A Brief Historical Overview
The Royal Navy is Britain’s only naval warfare force and sole defender of the seas around Britain (and its associated Commonwealth Territories). Although warships were used by the English kings in wartime and to conquer new lands from the early medieval period, the first major battles at Sea by the very first British Royal Navy were fought during the Hundred Years War against the Kingdom of France. The modern Royal Navy traces its origins to the early 16th century; as such it is the oldest of the UK’s armed services, and it is known amongst the British Armed Forces as the Senior Service.

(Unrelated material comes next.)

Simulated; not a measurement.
{"formula": "SrZn2WN4", "space_group": "I-42m", "property": "Bader charges", "method": {"name": "r²SCAN, with Bader's analysis of the density", "program": "our DFT code", "known_error": "In our tests on over 100 crystals, our DFT code's and VASP's mean charges of an element differed by 0.01 e in the median, and by about 0.3 e at most, in perchlorates, where our DFT code's match a calculation with all the electrons."}, "notes": ["A Bader charge is not an oxidation state: in a salt it's usually smaller, and in an alloy it also counts how the atoms share the space.", "Our own script averages the atoms' charges, and gives any maximum of the density on a bond between two like atoms of a non-metal or metalloid to those atoms.", "The values leave out spin–orbit coupling.", "The remaining notes are on the crystal's structure and ground state.", "The gap in r²SCAN is typically 20 to 30% too narrow, by our tests."], "structure": {"cell": {"a": 5.345, "c": 7.589}, "sites": [["Sr", "2a", 0, 0, 0], ["Zn", "4d", 0, 0.5, 0.25], ["W", "2b", 0, 0, 0.5], ["N", "8i", 0.1998, 0.1998, 0.3548]], "relaxed_in": "r²SCAN", "starting_structure": "a calculated one from the Alexandria database"}, "values": {"mean_charges_e": {"Sr": 1.53, "Zn": 1.11, "W": 2.45, "N": -1.55}, "mean_basin_volumes_Å3": {"Sr": 16.2, "Zn": 11.4, "W": 11.6, "N": 14.5}}, "ground_state": {"method": "r²SCAN", "program": "our DFT code", "energy_above_hull_meV_per_atom": 65, "magnetic_order": "none"}, "run_times": {"this_property": ["Our DFT code, r²SCAN single point with Bader charges (8 atoms, 7×7×7 k-mesh): 10 s on 4 vCPUs (AMD EPYC)."]}}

During the 17th and 18th Centuries, the British Navy was engaged in nearly constant battles with the Dutch and French Navies for maritime supremacy in the seas around Britain. From the mid 18th century, it was the world’s most powerful navy – a position it held until it was surpassed in size by the United States Navy during the Second World War. The Royal Navy played a key part in establishing the British Empire as the unmatched world power during the 19th and first part of the 20th centuries. Due to its historical prominence, it is common for it to be referred to as ‘The Royal Navy’ – without specifically mentioning the country of Britain, even by commentators and military personnel from other countries.
Following World War I, the Royal Navy was significantly reduced in size in part due to losses suffered during the Great War. However, even at the beginning of World War II it was still the world’s largest Navy by quite some distance. By the end of the war, however, the United States Navy had emerged as the world’s largest maritime superpower.

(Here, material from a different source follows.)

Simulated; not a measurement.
{"formula": "Zr2(PO4)2(SO4)", "space_group": "Cc", "property": "elastic stiffness", "method": {"name": "r²SCAN, from the stresses under strains of about 1% with the atoms relaxed, at 0 K", "program": "dft", "known_error": "In our tests of r²SCAN on semiconductors and insulators without moments, the bulk modulus was typically 6% from the measured one (167 crystals), and the shear modulus 4%, mostly too high (57)."}, "notes": ["The constants are the independent ones, in Voigt's notation, with x along a and y in the plane of a and b.", "The first three moduli are a polycrystal's, as Hill's means of Reuss's and Voigt's bounds, and they give the sound speeds and the Debye temperature. The hydrostatic bulk modulus is a single crystal's, in the limit of zero pressure. The minimum conductivity is Cahill's estimate of what vibrations alone would carry in the same solid fully disordered, at high temperature, and isn't the crystal's.", "An elastically stable crystal can still have unstable vibrations.", "The remaining notes are on the crystal's structure and ground state.", "The gap in r²SCAN is typically 20 to 30% too narrow, by our tests."], "caution": "Some of these results are doubtful; see the notes after them.", "structure": {"cell": {"a": 15.466, "b": 8.898, "c": 9.216, "beta": 124.3}, "sites": [["Zr", "4a", 0, 0.2393, 0], ["Zr", "4a", 0.2169, 0.2518, 0.6483], ["P", "4a", 0.1085, 0.033, 0.8243], ["P", "4a", 0.2477, 0.3913, 0.3254], ["S", "4a", 0.4648, 0.1057, 0.8234], ["O", "4a", 0.0387, 0.1336, 0.853], ["O", "4a", 0.0355, 0.0635, 0.1614], ["O", "4a", 0.0579, 0.3274, 0.4793], ["O", "4a", 0.1487, 0.3231, 0.1654], ["O", "4a", 0.1763, 0.0676, 0.4838], ["O", "4a", 0.1766, 0.1316, 0.7917], ["O", "4a", 0.248, 0.3662, 0.4901], ["O", "4a", 0.2494, 0.4394, 0.7962], ["O", "4a", 0.3449, 0.3175, 0.3511], ["O", "4a", 0.3729, 0.1762, 0.8057], ["O", "4a", 0.4616, 0.0566, 0.348], ["O", "4a", 0.4633, 0.1311, 0.6653]], "relaxed_in": "r²SCAN", "starting_structure": "a calculated one from the Materials Project"}, "values": {"bulk_modulus_GPa": 75.5, "shear_modulus_GPa": 32.3, "young_modulus_GPa": 84.8, "poisson_ratio": 0.31, "elastically_stable": true, "elastic_constants_GPa": {"C11": 163, "C12": 86.2, "C13": 65.8, "C22": 163, "C23": 65.5, "C33": 61.9, "C44": 42.5, "C55": 45.5, "C66": 41.6, "C15": -1.2, "C25": -14.6, "C35": -9.5, "C46": -11.9}, "density_g_per_cm3": 2.97, "hydrostatic_bulk_modulus_GPa": 59.5, "bulk_modulus_bounds_GPa": [59.5, 91.5], "shear_modulus_bounds_GPa": [27.2, 37.3], "universal_anisotropy_index": 2.4, "bulk_over_shear_modulus": 2.34, "young_moduli_along_x_y_z_GPa": [88.3, 90.1, 26.7], "linear_compressibilities_along_x_y_z_per_TPa": [-0.98, -0.27, 18.0], "longitudinal_sound_speed_km_per_s": 6.32, "transverse_sound_speed_km_per_s": 3.3, "mean_sound_speed_km_per_s": 3.69, "debye_temperature_K": 441, "minimum_lattice_thermal_conductivity_W_per_m_K": 1.2}, "ground_state": {"method": "r²SCAN", "program": "dft", "energy_above_hull_meV_per_atom": 0, "magnetic_order": "none"}, "notes_on_the_results": {"notes": ["The crystal is so anisotropic that its polycrystal's moduli are only a rough guide."]}, "run_times": {"this_property": ["r²SCAN relaxation in a fixed cell for the elastic constants, 9 runs (34 atoms, 48 k-points): from 42 s (6 steps) to 2.6 min (12 steps) on 16 vCPUs (AMD EPYC), summing to 12 min."]}}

It was during the Cold War, that the Royal Navy transformed into a primarily anti-submarine force, hunting for Soviet submarines and mostly active in the GIUK gap. This of course changed following the collapse of the Soviet Union, although the Royal Navy does still retain an active submarine corps. In peacetime, its focus has returned to expeditionary operations around the world and it remains to this day one of the world’s foremost blue-water navies.

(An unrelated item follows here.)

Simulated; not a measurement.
{"formula": "Au6SnSb2", "space_group": "Fdd2", "property": "Mössbauer parameters", "of": {"nucleus": "121Sb"}, "method": {"name": "r²SCAN", "program": "dft", "known_error": "In our tests its isomer shifts missed 16 measured ones by 0.5 mm/s on average, and its quadrupole couplings missed 83 measured ones of various elements, three of them Sb's, by 10% in the median."}, "notes": ["The parameters are for atoms at rest. Velocities are for the γ ray of 37.13 keV. The coupling is eQVzz, for the ground level's tabulated quadrupole moment Q of −543 mb (Stone, IAEA, INDC(NDS)-0833, 2021).", "The isomer shift is against InSb, from the density at the nucleus by a straight line that is fitted to the measured shifts of 16 sites. In our tests that line put InSb itself at +0.47 mm/s, and not at zero. How well it ranks similar crystals hasn't been tested.", "Spin–orbit coupling is left out, which can move the gradients at and beside Au, Sn and Sb. In our tests it moved some heavy elements' by next to nothing, and Bi's in Bi₂Se₃ by over half."], "values": {"sites": {"Sb": {"isomer_shift_mm_per_s": -1.53, "quadrupole_coupling_mm_per_s": -3.03, "Vzz_1e21_V_per_m2": 6.91, "asymmetry": 0.55, "Vzz_axis": "towards a neighbouring Au"}}}, "structure": {"cell": {"a": 12.511, "b": 17.987, "c": 7.014}, "sites": [["Au", "16b", 0.0312, 0.0933, 0], ["Au", "16b", 0.0688, 0.1616, 0.3569], ["Au", "16b", 0.1009, 0.0385, 0.6384], ["Sn", "8a", 0, 0, 0.3044], ["Sb", "16b", 0.0058, 0.3066, 0.2189]], "relaxed_in": "r²SCAN", "starting_structure": "a calculated one from the Alexandria database"}, "ground_state": {"method": "r²SCAN", "program": "dft", "energy_above_hull_meV_per_atom": 69, "magnetic_order": "none"}, "notes_on_the_results": {"notes": ["By Löwdin's projections, Sb's valence shell holds 1.82 s and 3.50 p electrons, of which the p orbital along the axis of Vzz holds 1.15 electrons, and the two across it 1.18 each on average. These counts move charge from anions to cations, so they compare only between sites with like neighbours, and to about 0.03 electron. In our tests an imbalance of under 0.2 electron followed the gradient poorly. In a few test crystals an s electron was worth about −19 mm/s of shift, and a p electron +1."]}, "run_times": {"this_property": ["r²SCAN single point with electric field gradients, 2 runs (18 atoms): 30 s (500 k-points) and 45 s (240 k-points) on 16 vCPUs.", "r²SCAN single point (18 atoms, 240 k-points): 24 s on 16 vCPUs (AMD EPYC).", "Together these used 26 vCPU-minutes."]}}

However, 21st century reductions in naval spending, in particular under the current Conservative Government – in real terms, the Navy has suffered over £9bn of budget costs during the Conservatives term in power; and these have led to both a personnel shortage and a reduction in the number of warships.
The Royal Navy maintains a massive fleet of technologically sophisticated ships and submarines, including: two aircraft carriers, two amphibious transport docks, four ballistic missile submarines (which maintain the UK’s nuclear deterrent as part of its NATO membership), six nuclear fleet submarines, six guided missile destroyers, 13 frigates, 13 mine-countermeasure vessels and 23 patrol vessels.
Whilst not of the size it once was, this is still an impressively large military force however, it is now widely considered to be only the 5th largest in the world. At present, in terms of maritime power and superiority, the United States of America is still top, followed by (in order): China, Russia, Japan, The United Kingdom, France, India, South Korea, Italy and Taiwan.
This is reflective of the rise of China, Russia and Japan as economic superpowers – they have grown their military capabilities as their economy has grown; rather than shrinking as has been the case here in Britain.